As you can see, since my dataset runs from 1st July 2009, I only have 9 periods of data to evaluate for my 31/03/2010 column. If I had divided by 12 (as per my “Moving Average No of Periods” slicer selection), I would have got a very wrong answer. Obviously, this is slightly contrived but it’s worthy of consideration.
And Now The Simple Bit
I can understand that the last two measures have taken some absorbing, especially working out when particular date fields should be used. For some light relief, the next measure won’t really tax you!
This is a simple division with a bit of error checking to avoid any nasties.
When It’s All Put Together
Since all of these measure are portable, I can create another Pivot Table on the same basis as the one above (with Sales_Moving_Average_Value given an alias of Moving Average), move some stuff around, add a measure for the actual sales value for the month (I won’t go into that now, but it’s a simple CALCULATE measure with some time intelligence) and I then reconfigure to look like the following:
I can then drive a simple line chart and apply a trend line to my “Actual” measure with the chart conveniently hiding my data grid that drives it.
As you can see, a trend on my Actual measure shows a steady decline. My Moving Average, however, shows a relatively stable, if not slightly improving trend. Seasonality of some other spikes are obviously therefore involved and the reality is that both measures probably need to be reviewed side by side.
For those of you reading this who are interested in seeing the workbook of this example, I’ll look to post this in a future post when I take this analysis one step further to cover the whole P&L. Sorry to make you wait.

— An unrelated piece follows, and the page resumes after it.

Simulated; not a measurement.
{"formula": "Ta2O5", "space_group": "C2/m", "property": "shifts of the vibrations at Γ with pressure", "method": {"name": "harmonic modes at Γ, from force constants by perturbation theory in r²SCAN, in cells with 2% less and more volume, with the shape and atoms relaxed", "program": "The DFT code, with our own scripts for the modes and their slopes", "known_error": "In our tests on 14 insulators without moments, half of 62 measured slopes, all under 10 cm⁻¹ per GPa, were met within 0.4, and nine in ten within 1.1."}, "notes": ["A Grüneisen parameter is −d ln ν/d ln V, and a slope is that times the frequency over the bulk modulus, both at zero pressure and 0 K.", "In our tests, two codes' Grüneisen parameters differed by up to 0.15 for lines above 170 cm⁻¹, and mostly by up to 0.4 for those from 90 to 150, and none under 90 was compared. For a line near 90 cm⁻¹ that pressure softens fast, they were −5.9 and −4.4.", "Polar modes are taken at their transverse frequencies.", "The cell's angles change too, so the axes' changes needn't add up to the volume's.", "The values leave out spin–orbit coupling.", "The remaining notes are on the crystal's structure and ground state.", "The gap in r²SCAN is typically 20 to 30% too narrow, by our tests."], "caution": "Some of these results are doubtful; see the notes after them.", "structure": {"cell": {"a": 12.996, "b": 3.836, "c": 3.879, "beta": 90.36}, "sites": [["Ta", "4i", 0.1459, 0, 0.0296], ["O", "2a", 0, 0, 0], ["O", "4i", 0.1491, 0, 0.5081], ["O", "4i", 0.3148, 0, 0.9983]], "relaxed_in": "r²SCAN", "starting_structure": "a calculated one from the Open Quantum Materials Database"}, "values": {"highest_mode_slope_cm-1_per_GPa": 6.9, "highest_mode_gruneisen_parameter": 1.72, "least_gruneisen_parameter_of_modes_from_50_cm-1": null, "modes": [{"frequency_cm-1": 63, "symmetry": "Ag", "allowed_in": "Raman", "gruneisen_parameter": -10.3, "slope_cm-1_per_GPa": -3.0, "kinetic_energy_and_motion": "Ta 97%"}, {"frequency_cm-1": 108, "symmetry": "Bg", "allowed_in": "Raman", "gruneisen_parameter": 1.0, "slope_cm-1_per_GPa": 0.5, "kinetic_energy_and_motion": "Ta 98%"}, {"frequency_cm-1": 112, "symmetry": "Au", "allowed_in": "infrared", "gruneisen_parameter": -13.0, "slope_cm-1_per_GPa": -6.8, "kinetic_energy_and_motion": "O 97%"}, {"frequency_cm-1": 184, "symmetry": "Bu", "allowed_in": "infrared", "gruneisen_parameter": -4.13, "slope_cm-1_per_GPa": -3.5, "kinetic_energy_and_motion": "O 86%"}, {"frequency_cm-1": 191, "symmetry": "Bg", "allowed_in": "Raman", "gruneisen_parameter": -4.68, "slope_cm-1_per_GPa": -4.2, "kinetic_energy_and_motion": "O 99%"}, {"frequency_cm-1": 216, "symmetry": "Au", "allowed_in": "infrared", "gruneisen_parameter": -2.8, "slope_cm-1_per_GPa": -2.8, "kinetic_energy_and_motion": "O 87%"}, {"frequency_cm-1": 217, "symmetry": "Bu", "allowed_in": "infrared", "gruneisen_parameter": -7.32, "slope_cm-1_per_GPa": -7.4, "kinetic_energy_and_motion": "O 84%, Ta 16%"}, {"frequency_cm-1": 221, "symmetry": "Ag", "allowed_in": "Raman", "gruneisen_parameter": -0.1, "slope_cm-1_per_GPa": -0.1, "kinetic_energy_and_motion": "O 58%, Ta 42%"}, {"frequency_cm-1": 275, "symmetry": "Ag", "allowed_in": "Raman", "gruneisen_parameter": -0.99, "slope_cm-1_per_GPa": -1.3, "kinetic_energy_and_motion": "O 72%, Ta 28%"}, {"frequency_cm-1": 288, "symmetry": "Ag", "allowed_in": "Raman", "gruneisen_parameter": -1.47, "slope_cm-1_per_GPa": -2.0, "kinetic_energy_and_motion": "O 73%, Ta 27%"}, {"frequency_cm-1": 322, "symmetry": "Bu", "allowed_in": "infrared", "gruneisen_parameter": -0.64, "slope_cm-1_per_GPa": -1.0, "kinetic_energy_and_motion": "O 100%"}, {"frequency_cm-1": 372, "symmetry": "Bu", "allowed_in": "infrared", "gruneisen_parameter": 1.55, "slope_cm-1_per_GPa": 2.7, "kinetic_energy_and_motion": "O 96%; stretches Ta–O"}, {"frequency_cm-1": 499, "symmetry": "Ag", "allowed_in": "Raman", "gruneisen_parameter": 1.09, "slope_cm-1_per_GPa": 2.5, "kinetic_energy_and_motion": "O 95%; stretches Ta–O"}, {"frequency_cm-1": 527, "symmetry": "Au", "allowed_in": "infrared", "gruneisen_parameter": 3.05, "slope_cm-1_per_GPa": 7.5, "kinetic_energy_and_motion": "O 97%; stretches Ta–O"}, {"frequency_cm-1": 570, "symmetry": "Ag", "allowed_in": "Raman", "gruneisen_parameter": null, "slope_cm-1_per_GPa": null, "kinetic_energy_and_motion": "O 98%; stretches Ta–O"}, {"frequency_cm-1": 594, "symmetry": "Bu", "allowed_in": "infrared", "gruneisen_parameter": null, "slope_cm-1_per_GPa": null, "kinetic_energy_and_motion": "O 99%; stretches Ta–O"}, {"frequency_cm-1": 679, "symmetry": "Bg", "allowed_in": "Raman", "gruneisen_parameter": 1.98, "slope_cm-1_per_GPa": 6.3, "kinetic_energy_and_motion": "O 99%; stretches Ta–O"}, {"frequency_cm-1": 861, "symmetry": "Bu", "allowed_in": "infrared", "gruneisen_parameter": 1.72, "slope_cm-1_per_GPa": 6.9, "kinetic_energy_and_motion": "O 99%; stretches Ta–O"}], "bulk_modulus_GPa": 214, "percent_change_of_axes_for_1_percent_of_volume": {"a": 0.27, "b": 0.33, "c": 0.4}}, "ground_state": {"method": "r²SCAN", "program": "dft", "energy_above_hull_meV_per_atom": 14, "magnetic_order": "none"}, "notes_on_the_results": {"notes": ["The lines at 570 and 594 cm⁻¹ move too unevenly on the two sides to have a single slope. Squeezing and stretching give Grüneisen parameters of 0.24 and −0.36 at 570 cm⁻¹; 0.58 and 0.13 at 594 cm⁻¹. Any other figure for such a line is the mean of the two sides', and counts as no value.", "A separate calculation of its harmonic spectrum, by frozen waves, found no imaginary mode at its own wavevectors.", "The remaining notes are on the crystal's structure and ground state.", "The crystal lies 14 meV per atom above another structure of this formula, one built by analogy with a form of Nb₂O₅, in space group C2/c."]}, "run_times": {"this_property": ["r²SCAN relaxation in a fixed cell, 9 runs (7 atoms, 400 k-points): from 7 s (3 steps) to 11 s (5 steps) on 16 vCPUs (AMD EPYC), summing to 82 s.", "r²SCAN DFPT Γ-point phonons with their ground state, 3 runs (7 atoms, 100 k-points): 10 to 11 s each on 16 vCPUs (AMD EPYC), summing to 32 s.", "Together these used 30 vCPU-minutes."]}}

I hope this helps you out BillD…
One More Point to Note
Those eagle eyed DAX pros out there have probably noticed that my IF functions only contain a calculation to evaluate when the logical test reaches a True answer. The reason is that the function assumes BLANK() when a false evaluation condition isn’t provided. I haven’t worked out if there’s any performance impact using this method on large datasets. It’s up to you what you chose to do and if anyone can convince me why coding the False condition as BLANK() is best practice, I will quickly change my habits!